On the evolution of EPR
“Well, as someone who's been at it [EPR] for 30 years and honoring the people that I worked with 30 years ago who may not still be around, there were thousands of people who put this effort in. And listening to Paul Nowak, Executive Director of GreenBlue, yesterday [during the 2023 Spec Management Summit] and the excitement that he has, EPR, I can see the light at the end of the tunnel. Having been in this and understood the solid waste problem and watching it grow and manifest, we can with EPR, this is a solution. EPR provides the ability that maybe someday in 5, 10, 15 years that we don't have to put as much in the landfill, that we could be recycling 50 to 60% more.”
On the collaborative nature of industry and government
“EPR is nothing to be afraid of. And let me explain why. I am on…the Sierra Club Solid Waste and Mining Committee. And they are putting together, and we are putting together, a EPR bill that we're actually going to be putting forth to the Tennessee legislator next week. So you get to learn a little bit about the intricacies and how EPR works. And I've had the benefit of the folks in Colorado who are mentoring us because it behooves all of us as a state. And this is one of the reasons why I think EPR is going to pass is because this is not just one state. This is not, ‘Hey, I'm going to pass it and then I'm just going to go and do my thing.’ No, no. This is a team approach. So the more folks that we get on the team, the bigger and the better we learn.”
On the importance of PROs (Producer Responsibility Organizations)
“... I was on the phone the other day with someone who was instrumental in getting Colorado to pass it [EPR]. And she said, ‘It's important for folks to know that this is not government-managed. This is industry-managed.’ Government legislates that we have to have this…But that's not to say that they're going to come in and tell us what to do.
We have the producer responsibility organization (PRO), this is the industry, which will be overseen by an advisory committee of 12 to 13 different stakeholders.

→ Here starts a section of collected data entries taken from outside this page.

# A fitted model's guesses

Al(111)–WSSe monolayer (Se side down) interface by ML-r2SCAN+rVV10 with HSE06 band edges (remark: this method failed a lab check) -> electron injection barrier 0.87 eV
Ru(10-11)–WS$_{2}$ monolayer interface by ML-r2SCAN+rVV10 with HSE06 band edges (remark: this method failed a lab check) -> electron injection barrier 0.87 eV
monolayer ZrS3 on ZrSiS by ML-r2SCAN+rVV10 with HSE06 band edges (remark: this method failed a lab check) -> electron injection barrier 0.24 eV
PtTe$_{2}$–BiOBr monolayer interface by ML-r2SCAN+rVV10 with HSE06 band edges (remark: this method failed a lab check) -> electron injection barrier -0.28 eV
Ru(10-10)–HfSe$_{2}$ monolayer interface by ML-r2SCAN+rVV10 with HSE06 band edges (remark: this method failed a lab check) -> electron injection barrier 0.32 eV
Cu(111)–SnS monolayer interface by ML-r2SCAN+rVV10 with HSE06 band edges (remark: this method failed a lab check) -> electron injection barrier 0.90 eV
monolayer MoS2 on Mo(100) by ML-r2SCAN+rVV10 with HSE06 band edges (remark: this method failed a lab check) -> electron injection barrier 0.79 eV
VN(100)–ZrSe$_{2}$ monolayer interface by ML-r2SCAN+rVV10 with HSE06 band edges (remark: this method failed a lab check) -> electron injection barrier 0.24 eV
monolayer Bi2Te3 on Zn(0001) by ML-r2SCAN+rVV10 with HSE06 band edges (remark: this method failed a lab check) -> electron injection barrier -0.67 eV
Td-MoTe$_{2}$–MoSi$_{2}$N$_{4}$ monolayer interface by ML-r2SCAN+rVV10 with HSE06 band edges (remark: this method failed a lab check) -> electron injection barrier 1.03 eV
monolayer MoSe2 on CoSi2(110) by ML-r2SCAN+rVV10 with HSE06 band edges (remark: this method failed a lab check) -> electron injection barrier 0.68 eV
Cu(100)–SnSe$_{2}$ monolayer interface by ML-r2SCAN+rVV10 with HSE06 band edges (remark: this method failed a lab check) -> electron injection barrier 0.14 eV
Pd(110)–Sb$_{2}$Te$_{3}$ monolayer interface by ML-r2SCAN+rVV10 with HSE06 band edges (remark: this method failed a lab check) -> electron injection barrier 0.07 eV
Ni(111)–MoSi$_{2}$N$_{4}$ monolayer interface by ML-r2SCAN+rVV10 with HSE06 band edges (remark: this method failed a lab check) -> electron injection barrier 0.23 eV
monolayer ZrNCl on In(101) by ML-r2SCAN+rVV10 with HSE06 band edges (remark: this method failed a lab check) -> electron injection barrier 0.16 eV
Os(0001)–SnO monolayer interface by ML-r2SCAN+rVV10 with HSE06 band edges (remark: this method failed a lab check) -> electron injection barrier 1.72 eV
ZrSiSe–MoS$_{2}$ monolayer interface by ML-r2SCAN+rVV10 with HSE06 band edges (remark: this method failed a lab check) -> electron injection barrier 0.81 eV
TiTe$_{2}$–GeSe monolayer interface by ML-r2SCAN+rVV10 with HSE06 band edges (remark: this method failed a lab check) -> electron injection barrier 1.62 eV
monolayer SnSe2 on Td-MoTe2 by ML-r2SCAN+rVV10 with HSE06 band edges (remark: this method failed a lab check) -> electron injection barrier 0.21 eV
monolayer PtTe2 on Au(111) by ML-r2SCAN+rVV10 with HSE06 band edges (remark: this method failed a lab check) -> electron injection barrier 0.74 eV
ZrTe$_{2}$–Bi$_{2}$Te$_{3}$ monolayer interface by ML-r2SCAN+rVV10 with HSE06 band edges (remark: this method failed a lab check) -> electron injection barrier -0.07 eV
monolayer MoSe2 on Ti2CCl2 by ML-r2SCAN+rVV10 with HSE06 band edges (remark: this method failed a lab check) -> electron injection barrier 0.92 eV
monolayer PdS2 on V(110) by ML-r2SCAN+rVV10 with HSE06 band edges (remark: this method failed a lab check) -> electron injection barrier 1.26 eV
monolayer GaTe on TiC(100) by ML-r2SCAN+rVV10 with HSE06 band edges (remark: this method failed a lab check) -> electron injection barrier 0.91 eV
MoSi$_{2}$(110)–SnO monolayer interface by ML-r2SCAN+rVV10 with HSE06 band edges (remark: this method failed a lab check) -> electron injection barrier 1.62 eV
Rh(111)–MoSSe monolayer (Se side down) interface by ML-r2SCAN+rVV10 with HSE06 band edges (remark: this method failed a lab check) -> electron injection barrier 1.05 eV
1T-TaSe$_{2}$–Sb$_{2}$Te$_{3}$ monolayer interface by ML-r2SCAN+rVV10 with HSE06 band edges (remark: this method failed a lab check) -> electron injection barrier 0.39 eV
monolayer GaTe on AuIn2(111) by ML-r2SCAN+rVV10 with HSE06 band edges (remark: this method failed a lab check) -> electron injection barrier 0.59 eV
PdBi$_{2}$–ZrNCl monolayer interface by ML-r2SCAN+rVV10 with HSE06 band edges (remark: this method failed a lab check) -> electron injection barrier 0.14 eV
PdBi$_{2}$–BiOBr monolayer interface by ML-r2SCAN+rVV10 with HSE06 band edges (remark: this method failed a lab check) -> electron injection barrier -0.44 eV
TaS$_{2}$–BiOBr monolayer interface by ML-r2SCAN+rVV10 with HSE06 band edges (remark: this method failed a lab check) -> electron injection barrier 1.23 eV
Ta(110)–ZrS$_{3}$ monolayer interface by ML-r2SCAN+rVV10 with HSE06 band edges (remark: this method failed a lab check) -> electron injection barrier -0.01 eV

The PRO are the people who are going to set the recycling rates, set the items that are going to be recycled, and handle the funding. Because this is a business, when you're running a PRO, you're going to be basically running a business.
So you'd like to have business folks there. But you're going to have a lot of input from different people. So that's why when they say, ‘Don't be afraid of it,’ it's basically, we have to legislate it so we make sure it gets done. But once it's set up, the PRO is industry-driven.
On his hope for the next generation of packaging professionals on making EPR cost-neutral
“And the whole idea of being able to use the folks who are very talented in schools that have come out with knowledge, this is the perfect time to go ahead and make EPR cost neutral. We have two or so years to go ahead and figure out how do we make sure that with the reductions, that we can somehow make this all cost neutral so there's no additional cost. That's the value. And that's what I see in terms of the packaging schools, like MSU and Clemson, which are really stepping up, leaning into it, not on their heels, leaning into it. They should be welcoming this issue, be endorsing it, they should be supporting it, and get out in front of it.”